TASK STATEMENT
According to the passage on interpreters and JIT compilers, into what does the JIT compiler convert a frequently executed piece of code?

SELECTED PASSAGE
-- Opening Marker --
When, during execution, the interpreter in a VM such as HotSpot or V8 spots a frequently executed piece of code, it will hand that chunk of code off to a JIT compiler (along with information about the context within which that code is used) to convert it into machine code. The JIT compiler (henceforth just the JIT) is entirely separate from the interpreter. In other words, such a VM contains two completely separate implementations of the intended language’s semantics. This has several consequences:

  • JITs are much harder to create than interpreters, and involve much more work. Most interested people can write an interpreter; writing a JIT requires much more specialist understanding and time.
  • Tiny differences between the interpreter and JIT (which are almost inevitable in such complex systems) lead to a divergence in a program’s observable behaviour. From a programmers point of view, the program behaves one way when interpreted, and another when JITted — unfortunately, it is often extremely difficult to work out which parts of a program have been JITted, or when.
-- Closing Marker --
INFORMATION SHOWN
-- Opening Marker --
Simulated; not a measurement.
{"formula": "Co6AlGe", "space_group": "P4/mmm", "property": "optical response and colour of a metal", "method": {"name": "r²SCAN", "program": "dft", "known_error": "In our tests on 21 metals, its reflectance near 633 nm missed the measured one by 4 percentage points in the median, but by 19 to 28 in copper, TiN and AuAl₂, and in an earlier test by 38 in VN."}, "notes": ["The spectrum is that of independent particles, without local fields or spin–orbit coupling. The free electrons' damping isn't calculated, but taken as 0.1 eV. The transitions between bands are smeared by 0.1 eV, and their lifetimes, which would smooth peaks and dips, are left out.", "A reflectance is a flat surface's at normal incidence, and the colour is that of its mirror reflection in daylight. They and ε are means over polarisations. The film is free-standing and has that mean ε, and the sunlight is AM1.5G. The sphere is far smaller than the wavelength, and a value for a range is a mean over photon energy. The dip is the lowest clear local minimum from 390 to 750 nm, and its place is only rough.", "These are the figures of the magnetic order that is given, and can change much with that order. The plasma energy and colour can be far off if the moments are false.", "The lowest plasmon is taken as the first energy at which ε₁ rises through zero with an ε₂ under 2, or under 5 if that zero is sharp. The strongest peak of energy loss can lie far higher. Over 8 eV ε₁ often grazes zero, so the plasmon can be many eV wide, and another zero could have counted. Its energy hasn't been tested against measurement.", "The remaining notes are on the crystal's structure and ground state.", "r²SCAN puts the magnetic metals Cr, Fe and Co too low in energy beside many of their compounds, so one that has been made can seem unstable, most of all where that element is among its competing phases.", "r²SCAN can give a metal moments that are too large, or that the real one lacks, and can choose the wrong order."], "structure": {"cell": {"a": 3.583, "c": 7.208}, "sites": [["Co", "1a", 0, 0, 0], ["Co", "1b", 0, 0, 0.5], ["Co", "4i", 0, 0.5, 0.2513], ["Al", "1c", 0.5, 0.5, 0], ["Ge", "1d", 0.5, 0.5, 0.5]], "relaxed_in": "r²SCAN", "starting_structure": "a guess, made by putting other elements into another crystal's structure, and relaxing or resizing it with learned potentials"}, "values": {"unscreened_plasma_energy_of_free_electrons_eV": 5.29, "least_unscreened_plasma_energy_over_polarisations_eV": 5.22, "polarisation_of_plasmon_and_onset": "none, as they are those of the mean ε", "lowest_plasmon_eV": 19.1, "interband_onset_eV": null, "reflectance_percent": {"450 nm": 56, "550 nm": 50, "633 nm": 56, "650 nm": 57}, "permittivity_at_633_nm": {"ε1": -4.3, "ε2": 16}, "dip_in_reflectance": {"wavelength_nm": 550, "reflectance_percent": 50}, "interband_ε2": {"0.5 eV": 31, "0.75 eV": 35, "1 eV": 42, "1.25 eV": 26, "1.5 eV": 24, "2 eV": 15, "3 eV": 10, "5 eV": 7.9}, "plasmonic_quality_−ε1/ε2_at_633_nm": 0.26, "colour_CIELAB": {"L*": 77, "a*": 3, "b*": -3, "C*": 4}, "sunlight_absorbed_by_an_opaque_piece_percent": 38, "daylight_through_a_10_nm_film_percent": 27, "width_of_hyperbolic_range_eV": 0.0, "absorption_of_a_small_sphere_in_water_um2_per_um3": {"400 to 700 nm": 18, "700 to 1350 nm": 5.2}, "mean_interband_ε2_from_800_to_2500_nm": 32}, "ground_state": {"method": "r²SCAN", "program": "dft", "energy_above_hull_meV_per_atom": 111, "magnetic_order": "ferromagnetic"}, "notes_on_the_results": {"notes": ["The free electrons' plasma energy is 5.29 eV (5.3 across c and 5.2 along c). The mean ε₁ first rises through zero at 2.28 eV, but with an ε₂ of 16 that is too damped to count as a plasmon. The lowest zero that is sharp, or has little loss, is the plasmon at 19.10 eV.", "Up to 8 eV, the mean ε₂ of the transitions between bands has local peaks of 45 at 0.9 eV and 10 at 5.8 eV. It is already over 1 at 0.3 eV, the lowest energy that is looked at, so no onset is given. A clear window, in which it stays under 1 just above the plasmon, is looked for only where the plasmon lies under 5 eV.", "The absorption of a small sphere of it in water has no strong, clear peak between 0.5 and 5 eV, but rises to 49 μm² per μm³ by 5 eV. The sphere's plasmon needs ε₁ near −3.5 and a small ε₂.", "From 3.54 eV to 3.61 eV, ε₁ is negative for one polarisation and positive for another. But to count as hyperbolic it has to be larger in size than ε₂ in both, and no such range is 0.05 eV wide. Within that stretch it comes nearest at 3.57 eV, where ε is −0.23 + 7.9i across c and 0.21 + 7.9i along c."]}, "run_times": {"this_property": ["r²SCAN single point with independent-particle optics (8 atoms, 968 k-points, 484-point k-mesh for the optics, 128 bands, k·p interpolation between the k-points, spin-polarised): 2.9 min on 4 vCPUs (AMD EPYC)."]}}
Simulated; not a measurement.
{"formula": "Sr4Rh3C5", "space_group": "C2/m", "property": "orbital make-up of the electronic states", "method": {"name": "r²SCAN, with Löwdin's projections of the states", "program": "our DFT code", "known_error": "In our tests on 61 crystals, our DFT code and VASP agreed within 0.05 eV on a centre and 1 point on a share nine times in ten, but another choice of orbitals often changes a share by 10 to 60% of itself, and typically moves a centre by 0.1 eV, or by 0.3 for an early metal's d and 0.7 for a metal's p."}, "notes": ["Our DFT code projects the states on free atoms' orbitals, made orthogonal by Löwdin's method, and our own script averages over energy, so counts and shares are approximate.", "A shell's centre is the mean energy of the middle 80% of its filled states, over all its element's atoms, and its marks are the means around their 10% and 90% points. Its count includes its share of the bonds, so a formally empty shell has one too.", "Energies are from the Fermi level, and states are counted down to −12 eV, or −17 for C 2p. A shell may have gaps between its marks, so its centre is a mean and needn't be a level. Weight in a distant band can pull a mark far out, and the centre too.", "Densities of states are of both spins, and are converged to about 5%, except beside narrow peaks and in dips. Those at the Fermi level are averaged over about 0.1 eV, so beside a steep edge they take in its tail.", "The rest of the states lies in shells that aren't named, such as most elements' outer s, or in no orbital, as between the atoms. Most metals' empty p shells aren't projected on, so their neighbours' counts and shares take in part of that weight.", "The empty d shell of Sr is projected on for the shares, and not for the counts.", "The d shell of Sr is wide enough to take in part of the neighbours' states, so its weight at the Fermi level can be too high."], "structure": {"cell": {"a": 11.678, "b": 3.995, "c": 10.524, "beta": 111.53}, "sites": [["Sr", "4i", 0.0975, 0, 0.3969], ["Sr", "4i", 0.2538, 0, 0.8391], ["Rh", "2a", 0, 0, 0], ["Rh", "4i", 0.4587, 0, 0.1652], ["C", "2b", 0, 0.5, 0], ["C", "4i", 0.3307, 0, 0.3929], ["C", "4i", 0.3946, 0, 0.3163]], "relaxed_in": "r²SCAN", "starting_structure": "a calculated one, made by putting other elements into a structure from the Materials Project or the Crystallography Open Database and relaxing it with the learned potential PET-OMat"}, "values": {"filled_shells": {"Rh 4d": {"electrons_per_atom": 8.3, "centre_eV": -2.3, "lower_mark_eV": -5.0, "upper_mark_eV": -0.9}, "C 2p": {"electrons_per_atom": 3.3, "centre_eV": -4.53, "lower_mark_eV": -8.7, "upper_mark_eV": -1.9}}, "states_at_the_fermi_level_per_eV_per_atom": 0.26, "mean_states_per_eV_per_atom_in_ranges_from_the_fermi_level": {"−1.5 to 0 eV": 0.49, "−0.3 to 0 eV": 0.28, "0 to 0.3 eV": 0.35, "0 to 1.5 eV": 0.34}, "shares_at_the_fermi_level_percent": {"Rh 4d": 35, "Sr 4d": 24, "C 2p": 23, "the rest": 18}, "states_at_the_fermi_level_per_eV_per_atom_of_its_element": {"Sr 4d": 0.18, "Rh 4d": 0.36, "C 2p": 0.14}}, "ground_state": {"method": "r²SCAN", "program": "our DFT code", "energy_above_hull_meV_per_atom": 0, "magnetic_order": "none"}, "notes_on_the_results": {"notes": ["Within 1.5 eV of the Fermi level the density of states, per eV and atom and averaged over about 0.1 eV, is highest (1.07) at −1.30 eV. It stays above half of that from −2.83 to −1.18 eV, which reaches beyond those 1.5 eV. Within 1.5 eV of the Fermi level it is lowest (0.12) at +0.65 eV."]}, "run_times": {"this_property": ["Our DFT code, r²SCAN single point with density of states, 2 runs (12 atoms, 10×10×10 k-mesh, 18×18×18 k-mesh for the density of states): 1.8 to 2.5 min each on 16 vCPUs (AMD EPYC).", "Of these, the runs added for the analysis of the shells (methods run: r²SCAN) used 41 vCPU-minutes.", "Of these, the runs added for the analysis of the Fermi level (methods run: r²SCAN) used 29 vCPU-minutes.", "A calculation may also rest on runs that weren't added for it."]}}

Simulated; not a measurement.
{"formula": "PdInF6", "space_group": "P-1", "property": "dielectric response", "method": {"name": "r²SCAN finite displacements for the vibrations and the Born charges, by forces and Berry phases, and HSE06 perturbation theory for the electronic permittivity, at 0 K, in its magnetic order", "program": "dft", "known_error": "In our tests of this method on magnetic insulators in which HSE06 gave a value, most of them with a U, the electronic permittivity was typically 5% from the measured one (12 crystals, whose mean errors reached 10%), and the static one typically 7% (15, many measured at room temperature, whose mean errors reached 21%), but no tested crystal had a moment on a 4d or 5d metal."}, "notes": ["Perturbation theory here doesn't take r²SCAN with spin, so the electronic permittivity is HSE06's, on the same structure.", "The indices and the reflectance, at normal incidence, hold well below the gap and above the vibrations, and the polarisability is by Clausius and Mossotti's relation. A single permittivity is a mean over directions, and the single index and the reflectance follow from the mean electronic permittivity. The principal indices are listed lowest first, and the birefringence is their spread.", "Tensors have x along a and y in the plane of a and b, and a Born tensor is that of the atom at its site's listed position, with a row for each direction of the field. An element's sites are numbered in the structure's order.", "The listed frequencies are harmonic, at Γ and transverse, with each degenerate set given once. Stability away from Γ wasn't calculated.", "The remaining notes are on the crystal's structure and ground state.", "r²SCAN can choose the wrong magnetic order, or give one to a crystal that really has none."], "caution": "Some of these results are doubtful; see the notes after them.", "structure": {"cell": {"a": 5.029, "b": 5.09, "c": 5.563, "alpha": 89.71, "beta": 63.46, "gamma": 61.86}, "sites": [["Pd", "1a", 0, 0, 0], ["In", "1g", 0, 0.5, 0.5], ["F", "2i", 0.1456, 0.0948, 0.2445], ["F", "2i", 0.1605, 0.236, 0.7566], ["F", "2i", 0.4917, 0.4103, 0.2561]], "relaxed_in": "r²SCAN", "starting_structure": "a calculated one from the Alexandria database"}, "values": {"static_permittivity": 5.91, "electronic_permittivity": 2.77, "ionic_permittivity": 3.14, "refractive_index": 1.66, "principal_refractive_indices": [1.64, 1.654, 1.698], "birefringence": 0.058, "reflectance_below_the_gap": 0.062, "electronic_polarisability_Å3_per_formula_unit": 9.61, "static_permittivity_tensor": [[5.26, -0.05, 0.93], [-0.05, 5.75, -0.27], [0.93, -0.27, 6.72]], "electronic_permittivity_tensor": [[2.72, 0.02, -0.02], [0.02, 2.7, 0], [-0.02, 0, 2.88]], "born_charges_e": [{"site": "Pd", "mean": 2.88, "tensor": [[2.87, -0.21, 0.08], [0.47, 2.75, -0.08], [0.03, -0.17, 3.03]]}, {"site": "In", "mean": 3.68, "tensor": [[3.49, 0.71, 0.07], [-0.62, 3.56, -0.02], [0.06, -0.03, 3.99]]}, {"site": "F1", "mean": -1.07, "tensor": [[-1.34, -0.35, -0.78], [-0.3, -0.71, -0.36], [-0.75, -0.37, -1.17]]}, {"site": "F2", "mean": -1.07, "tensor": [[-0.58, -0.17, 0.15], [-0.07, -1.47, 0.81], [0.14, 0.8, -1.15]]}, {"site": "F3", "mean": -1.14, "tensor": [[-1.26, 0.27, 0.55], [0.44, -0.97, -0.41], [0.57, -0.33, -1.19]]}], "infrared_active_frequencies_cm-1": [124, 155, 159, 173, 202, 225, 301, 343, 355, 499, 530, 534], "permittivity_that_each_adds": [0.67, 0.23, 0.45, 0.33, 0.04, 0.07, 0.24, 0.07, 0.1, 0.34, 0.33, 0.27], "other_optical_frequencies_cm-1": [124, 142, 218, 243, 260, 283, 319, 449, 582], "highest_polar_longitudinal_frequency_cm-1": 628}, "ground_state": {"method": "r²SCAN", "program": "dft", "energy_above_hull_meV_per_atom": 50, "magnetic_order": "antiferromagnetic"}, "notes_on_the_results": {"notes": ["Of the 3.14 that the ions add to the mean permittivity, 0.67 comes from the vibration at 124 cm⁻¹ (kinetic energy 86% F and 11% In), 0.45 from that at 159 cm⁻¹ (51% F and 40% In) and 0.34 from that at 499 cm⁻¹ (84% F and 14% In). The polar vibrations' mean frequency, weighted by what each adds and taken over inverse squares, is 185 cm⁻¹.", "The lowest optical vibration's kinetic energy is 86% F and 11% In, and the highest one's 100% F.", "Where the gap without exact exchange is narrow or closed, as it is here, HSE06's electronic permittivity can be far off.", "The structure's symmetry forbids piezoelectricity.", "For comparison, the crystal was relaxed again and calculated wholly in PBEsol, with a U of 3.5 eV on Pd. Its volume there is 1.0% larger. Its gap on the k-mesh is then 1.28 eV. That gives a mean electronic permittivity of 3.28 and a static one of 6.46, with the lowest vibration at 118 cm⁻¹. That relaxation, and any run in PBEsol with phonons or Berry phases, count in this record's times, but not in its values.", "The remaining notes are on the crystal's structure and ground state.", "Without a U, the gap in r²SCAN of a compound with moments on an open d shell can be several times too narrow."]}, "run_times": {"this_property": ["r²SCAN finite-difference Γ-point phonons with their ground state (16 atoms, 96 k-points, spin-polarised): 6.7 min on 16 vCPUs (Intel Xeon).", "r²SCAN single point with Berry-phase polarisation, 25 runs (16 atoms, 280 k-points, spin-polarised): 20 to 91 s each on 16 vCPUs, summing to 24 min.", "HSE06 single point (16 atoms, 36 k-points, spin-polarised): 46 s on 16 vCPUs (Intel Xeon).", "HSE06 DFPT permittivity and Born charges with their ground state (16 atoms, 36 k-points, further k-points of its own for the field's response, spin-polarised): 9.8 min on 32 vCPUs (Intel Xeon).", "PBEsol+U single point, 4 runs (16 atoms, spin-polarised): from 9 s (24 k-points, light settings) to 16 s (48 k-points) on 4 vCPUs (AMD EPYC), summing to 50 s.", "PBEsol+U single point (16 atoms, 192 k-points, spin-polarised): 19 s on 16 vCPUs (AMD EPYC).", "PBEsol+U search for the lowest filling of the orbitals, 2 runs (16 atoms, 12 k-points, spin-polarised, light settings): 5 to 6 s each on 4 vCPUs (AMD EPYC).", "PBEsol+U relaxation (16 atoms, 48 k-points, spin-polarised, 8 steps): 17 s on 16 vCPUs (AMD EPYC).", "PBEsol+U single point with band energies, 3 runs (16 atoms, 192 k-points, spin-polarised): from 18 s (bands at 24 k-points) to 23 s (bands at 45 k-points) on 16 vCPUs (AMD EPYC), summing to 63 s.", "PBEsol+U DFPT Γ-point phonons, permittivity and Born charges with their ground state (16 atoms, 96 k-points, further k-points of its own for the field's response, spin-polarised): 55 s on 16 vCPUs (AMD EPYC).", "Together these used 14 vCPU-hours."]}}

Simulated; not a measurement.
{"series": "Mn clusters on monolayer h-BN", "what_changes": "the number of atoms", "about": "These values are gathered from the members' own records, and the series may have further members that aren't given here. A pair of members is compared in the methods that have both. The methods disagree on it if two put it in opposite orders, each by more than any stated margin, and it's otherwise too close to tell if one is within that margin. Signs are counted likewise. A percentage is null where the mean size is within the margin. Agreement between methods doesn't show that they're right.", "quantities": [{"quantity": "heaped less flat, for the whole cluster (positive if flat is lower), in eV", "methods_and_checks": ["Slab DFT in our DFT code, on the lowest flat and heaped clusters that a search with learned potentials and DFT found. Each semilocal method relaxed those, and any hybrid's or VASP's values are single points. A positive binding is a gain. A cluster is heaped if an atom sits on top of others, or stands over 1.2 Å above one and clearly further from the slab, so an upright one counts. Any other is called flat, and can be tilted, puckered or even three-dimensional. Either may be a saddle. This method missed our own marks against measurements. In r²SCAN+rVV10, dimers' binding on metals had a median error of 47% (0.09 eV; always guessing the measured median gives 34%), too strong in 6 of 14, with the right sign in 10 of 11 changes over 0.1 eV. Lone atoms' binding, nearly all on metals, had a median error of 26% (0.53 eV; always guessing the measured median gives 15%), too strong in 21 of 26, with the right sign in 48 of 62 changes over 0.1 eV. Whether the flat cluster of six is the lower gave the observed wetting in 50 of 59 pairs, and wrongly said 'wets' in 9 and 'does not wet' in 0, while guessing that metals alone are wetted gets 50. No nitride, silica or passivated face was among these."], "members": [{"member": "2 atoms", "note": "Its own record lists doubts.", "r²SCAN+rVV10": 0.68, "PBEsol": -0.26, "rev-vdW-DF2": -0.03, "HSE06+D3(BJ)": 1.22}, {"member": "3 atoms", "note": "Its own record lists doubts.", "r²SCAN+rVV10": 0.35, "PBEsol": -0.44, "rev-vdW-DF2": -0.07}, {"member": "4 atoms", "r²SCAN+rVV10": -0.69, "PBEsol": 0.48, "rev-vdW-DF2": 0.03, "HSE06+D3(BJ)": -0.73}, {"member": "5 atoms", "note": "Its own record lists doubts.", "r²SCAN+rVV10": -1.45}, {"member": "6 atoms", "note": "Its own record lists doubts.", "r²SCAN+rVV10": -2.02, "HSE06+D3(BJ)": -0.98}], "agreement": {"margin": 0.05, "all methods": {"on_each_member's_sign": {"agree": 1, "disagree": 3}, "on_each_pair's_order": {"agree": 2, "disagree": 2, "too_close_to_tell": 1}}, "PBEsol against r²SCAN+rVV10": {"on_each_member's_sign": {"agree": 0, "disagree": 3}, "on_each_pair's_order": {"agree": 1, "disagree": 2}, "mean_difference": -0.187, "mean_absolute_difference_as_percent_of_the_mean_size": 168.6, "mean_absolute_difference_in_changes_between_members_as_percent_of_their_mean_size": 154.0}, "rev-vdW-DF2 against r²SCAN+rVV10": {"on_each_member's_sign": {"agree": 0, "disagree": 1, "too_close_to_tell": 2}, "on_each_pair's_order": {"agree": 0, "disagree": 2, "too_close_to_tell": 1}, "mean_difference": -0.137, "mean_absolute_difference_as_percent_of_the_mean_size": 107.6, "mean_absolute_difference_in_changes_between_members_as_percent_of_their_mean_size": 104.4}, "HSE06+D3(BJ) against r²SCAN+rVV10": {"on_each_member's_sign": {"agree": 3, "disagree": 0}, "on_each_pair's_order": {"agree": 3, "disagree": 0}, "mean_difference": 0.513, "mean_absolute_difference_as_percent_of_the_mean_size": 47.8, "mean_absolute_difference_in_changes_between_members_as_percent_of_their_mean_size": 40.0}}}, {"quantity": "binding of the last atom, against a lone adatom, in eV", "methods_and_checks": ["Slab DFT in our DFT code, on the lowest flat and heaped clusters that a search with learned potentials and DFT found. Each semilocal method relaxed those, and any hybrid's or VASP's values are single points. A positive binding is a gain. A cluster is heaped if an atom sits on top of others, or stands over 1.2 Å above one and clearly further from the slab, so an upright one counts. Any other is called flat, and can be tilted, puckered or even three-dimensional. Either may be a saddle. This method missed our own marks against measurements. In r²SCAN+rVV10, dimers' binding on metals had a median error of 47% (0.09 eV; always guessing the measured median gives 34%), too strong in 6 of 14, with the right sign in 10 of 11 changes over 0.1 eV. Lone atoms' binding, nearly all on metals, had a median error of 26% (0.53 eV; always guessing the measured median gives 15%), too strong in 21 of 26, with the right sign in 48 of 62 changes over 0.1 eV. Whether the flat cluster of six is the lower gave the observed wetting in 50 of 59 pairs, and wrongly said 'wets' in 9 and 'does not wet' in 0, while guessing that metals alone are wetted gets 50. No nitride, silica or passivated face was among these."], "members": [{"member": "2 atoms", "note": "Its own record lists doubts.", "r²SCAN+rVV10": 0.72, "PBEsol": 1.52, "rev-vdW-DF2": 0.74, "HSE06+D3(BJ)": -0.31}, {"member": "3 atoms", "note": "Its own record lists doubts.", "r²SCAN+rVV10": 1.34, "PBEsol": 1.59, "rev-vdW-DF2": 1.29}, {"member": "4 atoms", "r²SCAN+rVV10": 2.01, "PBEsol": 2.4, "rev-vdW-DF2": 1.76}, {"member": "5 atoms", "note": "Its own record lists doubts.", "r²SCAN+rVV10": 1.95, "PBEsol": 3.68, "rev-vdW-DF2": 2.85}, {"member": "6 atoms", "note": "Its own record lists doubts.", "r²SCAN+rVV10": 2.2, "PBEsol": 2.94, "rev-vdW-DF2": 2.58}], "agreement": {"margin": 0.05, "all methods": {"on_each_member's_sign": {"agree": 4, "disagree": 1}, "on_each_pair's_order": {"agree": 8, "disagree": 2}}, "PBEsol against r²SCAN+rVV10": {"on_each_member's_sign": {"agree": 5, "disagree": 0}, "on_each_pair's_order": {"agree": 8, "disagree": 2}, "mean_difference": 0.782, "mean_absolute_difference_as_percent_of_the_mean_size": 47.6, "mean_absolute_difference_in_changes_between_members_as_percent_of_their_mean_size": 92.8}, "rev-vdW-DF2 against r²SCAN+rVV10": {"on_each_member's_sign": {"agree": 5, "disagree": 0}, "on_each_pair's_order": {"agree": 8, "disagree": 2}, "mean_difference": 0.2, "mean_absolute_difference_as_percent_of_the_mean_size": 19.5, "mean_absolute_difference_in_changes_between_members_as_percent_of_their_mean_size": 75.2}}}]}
-- Closing Marker --
RESPONSE AREA
Machine code.